As Facebook and Twitter shore up the Internet as a social media outlet, what can be more social than giving gifts to all your newly found e-friends. Gifting, not to be confused with gift giving per se, has emerge as the latest e-trend. Of course, all this social bookmarking and chatting leaves little time between working, family, and real life. Enter the phenomenon of gifting.
It is a relatively straightforward endeavor: you give a gift to a selected friend, lover or relation. The difference is you can give bigger and better gifts than you alone can afford. Gifting, handled by professional sites, sends an email to everyone who may care enough to contribute to said friend, lover or relation. You designate a gift, in most cases something as extravagant as a new laptop or Coach purse or Armani suit, and then as many people to contribute towards it.

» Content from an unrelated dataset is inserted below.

Within HSE06, cubic HfRh (No. 221) is found to have a magnetization M of 0.17 μ_B/atom. Measurements on GaP (F-43m) find a highest zone-centre phonon of 367 cm⁻¹ (zinc blende, Raman spectroscopy). zinc-blende GaP (F-43m) was studied in r2SCAN+D4 (remark: without LO-TO splitting), where its highest Γ-point phonon frequency equals 365 cm⁻¹. Experiment gives CsSe3YZn (Cmcm) an optical gap of 2.29 eV (orthorhombic, (001) face). orthorhombic CsSe3YZn (No. 63) was studied in RPBE, where its calculated bandgap energy equals 2.23 eV. Measurements on BiITe (P3m1) find an optical gap of 0.45 eV (295 K, indirect edge, includes energy of participating phonon, absorption edge). Within vdW-DF2, trigonal BiITe (No. 156) is found to have a calculated bandgap energy of 1.04 eV. sulvanite Cu3S4V was studied in PBE, where its enthalpy of formation equals -0.62 eV/atom. Experimentally, CdCsTe3Tm (Cmcm) has a volume of 36.54 Å³/atom (293 K, diffraction). orthorhombic CdCsTe3Tm (No. 63) was studied in rev-vdW-DF2, where its V/N equals 36.2 Å^3/atom. Experimentally, FNa (Fm-3m) has a band gap of 11.6 eV (NaCl structure). rock-salt FNa (No. 225) (using the r²SCAN-relaxed structure) was studied in QSGW with the vertex, where its calculated bandgap energy equals 13.07 eV. In experiments on Cr2O4Zn (Fd-3m), the formation enthalpy is -1548.1 kJ/mol (298 K). Within rVV10, zincochromite (Cr2O4Zn) is found to have an enthalpy of formation of -2.05 eV/atom. When BH4Na (P42/nmc) is measured, the bulk modulus is 22.2 GPa (tetragonal). tetragonal BH4Na (No. 137) was studied in r2SCANh, where its incompressibility equals 22 GPa. In the lab, NiZr (Cmcm) shows a formation enthalpy of -97.1 kJ/mol (powder, calorimetry). CrB-type NiZr was studied in PBEsol, where its enthalpy of formation equals -0.48 eV/atom. When NiTe2 (P-3m1) is measured, the formation enthalpy is -21 kcal/mol (298 K). Within LDA, 1T-NiTe2 (P-3m1) is found to have an enthalpy of formation of -0.27 eV/atom. Experimentally, F2HK (I4/mcm) has a formation enthalpy of -920 kJ/mol (298 K). alpha-F2HK was studied in PET-OMat (a learned potential that was trained on PBE), at its own relaxed structure and not DFT's, where its enthalpy of formation equals -2.28 eV/atom. Fe2MnGa (Fm-3m) was studied in r2SCAN+D4 (remark: in its own antiferromagnetic order), where its magnetization M equals 0.00 μ_B/atom. orthorhombic InNaO6Te2 (No. 61) (using the r²SCAN-relaxed structure) was studied in r2SCAN0, where its calculated minimum vertical gap between the valence and conduction bands equals 5.34 eV. Within PBE, Mn3Ta2O8 (I41/a) (remark: in its own antiferromagnetic order) is found to have a magnetization M of 0.00 μ_B/atom. Experiment gives Ba0.6Sr0.4TiO3 (alloy, Pm-3m) an optical gap of 3.1 eV (ceramic, UV-vis absorption). Ba3Sr2Ti5O15 (C2/m) (on the r2SCAN structure) was studied in DD-RSH-CAM with spin-orbit coupling, where its calculated bandgap energy equals 4.11 eV. In experiments on Bi2Te3 (R-3m), the C33 is 47.68 GPa (single crystal, 300 K, sound velocity), the C44 is 25 GPa (Brillouin scattering near the c axis) and the C66 is 23.35 GPa (single crystal, 300 K, sound velocity). Within rVV10, rhombohedral Bi2Te3 (R-3m) is found to have a C33 of 37.2 GPa, a C44 of 22.4 GPa and a C66 of 23.3 GPa. As measured, NaO6ScSe2 (Pnma) has an optical gap of 5.5 eV (298 K, UV-vis diffuse reflectance). orthorhombic NaO6ScSe2 (No. 62) was studied in HSEsol, where its calculated bandgap energy equals 5.35 eV. Within B3LYP, monoclinic GeK4P4S12 (No. 15) (remark: it relaxed far from the starting structure) is found to have a lattice parameter along the a axis of 13.702 Å, a lattice parameter b of 8.331 Å, a c of 24.596 Å and an angle between the a and c axes of 104.44 degrees. Measurements on Cr2Nb (Fd-3m) find a shear modulus of 79.6 GPa (experiment quoted from Chu et al. 1995), a Young's modulus of 220 GPa (Laves, 298 K, approximate value) and a Poisson's ratio of 0.34 (experiment quoted from Chu et al. 1995). Within RPBE, C15 Cr2Nb is found to have an isotropic shear modulus of 63.6 GPa, an isotropic Young's modulus of 174 GPa, an orientation-averaged Poisson's ratio of 0.367, a C11 of 291 GPa, a C12 of 180 GPa and a C13 of 180 GPa. Within HSEsol, Heusler AlHfNi2 is found to have a spin moment at the Ni site of 0.25 Bohr magnetons. rhombohedral CrF3 (No. 167) was studied in vdW-DF2, where its V/N equals 12.5 Å^3/atom. higher manganese silicide Mn15Si26 was studied in PBE+D3, where its magnetization M equals 0.00 μ_B/atom. Measurements on HgCl (I4/mmm) find a band gap of 3.5 eV. Within QSGW, HgCl (I4/mmm) (on the r2SCAN+rVV10 structure) is found to have a calculated bandgap energy of 4.55 eV. Experiment gives AgIO3 (Pca21) a band gap of 3.4 eV (approximate value). orthorhombic AgIO3 (No. 29) (geometry optimized at the r²SCAN+rVV10 level) was studied in HLE17, where its calculated bandgap energy equals 3.21 eV. Within HSEsol, cubic HoNiSb (No. 216) (remark: 4f levels left out) is found to have a calculated minimum vertical gap between the valence and conduction bands of 1.60 eV. Within r2SCAN with independent particles and HSE06's gap, chalcopyrite As2CdSi (No. 122) (using the r²SCAN-relaxed structure) (remark: at long wavelengths) is found to have a refr. index of 3.27 and a refractive index anisotropy (Δn) of 0.0207. As measured, LaOCl (P4/nmm) has a formation enthalpy of -1005 kJ/mol (powder, 298 K, LaCl3 hydrolysis equilibrium with La solution calorimetry). Within HSE06+D3, tetragonal LaOCl (P4/nmm) is found to have an enthalpy of formation of -3.46 eV/atom. Experimentally, In2Te3 (F-43m) has a formation enthalpy of -47.4 kcal/mol (298 K, combustion calorimetry). Within HSE06, orthorhombic In2Te3 (No. 44) is found to have an enthalpy of formation of -0.43 eV/atom. Measurements on B2Mg3O6 (Pnnm) find a static permittivity of 7.2 (powder, microwave dielectric measurement). orthorhombic B2Mg3O6 (No. 58) was studied in LDA, where its static relative permittivity equals 7.2. Experimentally, PSi (Cmc21) has a volume of 20.64 Å³/atom (293 K, diffraction). orthorhombic PSi (No. 36) was studied in PBE0, where its V/N equals 23.3 Å^3/atom. monoclinic Cl5Pb2Rb (No. 14) was studied in rev-vdW-DF2, where its V/N equals 28.1 Å^3/atom.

Take, for instance, the fact that a new Mac Book costs something like $2000. That’s what most people make in a month — if they’re lucky. But, asking a group of people to gift together reduces the out-of-pocket costs dramatically. With 12 people involved, that $2000 laptop now only costs each person $167. Still too steep? Get 20 people on board — that way each person only has to chip in $100.
The spectacle of a grown man getting a brand new iPhone and weeping openly is one to behold. The bigger and better deal becomes a matter of numbers. The more people involved, the better. Everyone is afforded a chance to give and the recipient enjoys a gift so tremendous, so unexpected, he or she will be reduced to unabashed gushing.
Most gifting sites shield the members of a gifting circle from one another. This ensure total anonymity, ensuring friendships and familial relations endure. No one knows how much the other has given. Though this can backfire in the sense that at times not enough money is raised for a specific gift, what is raised is given to the recipient in the form of a gift card. So, in a real sense, everyone wins with gifting.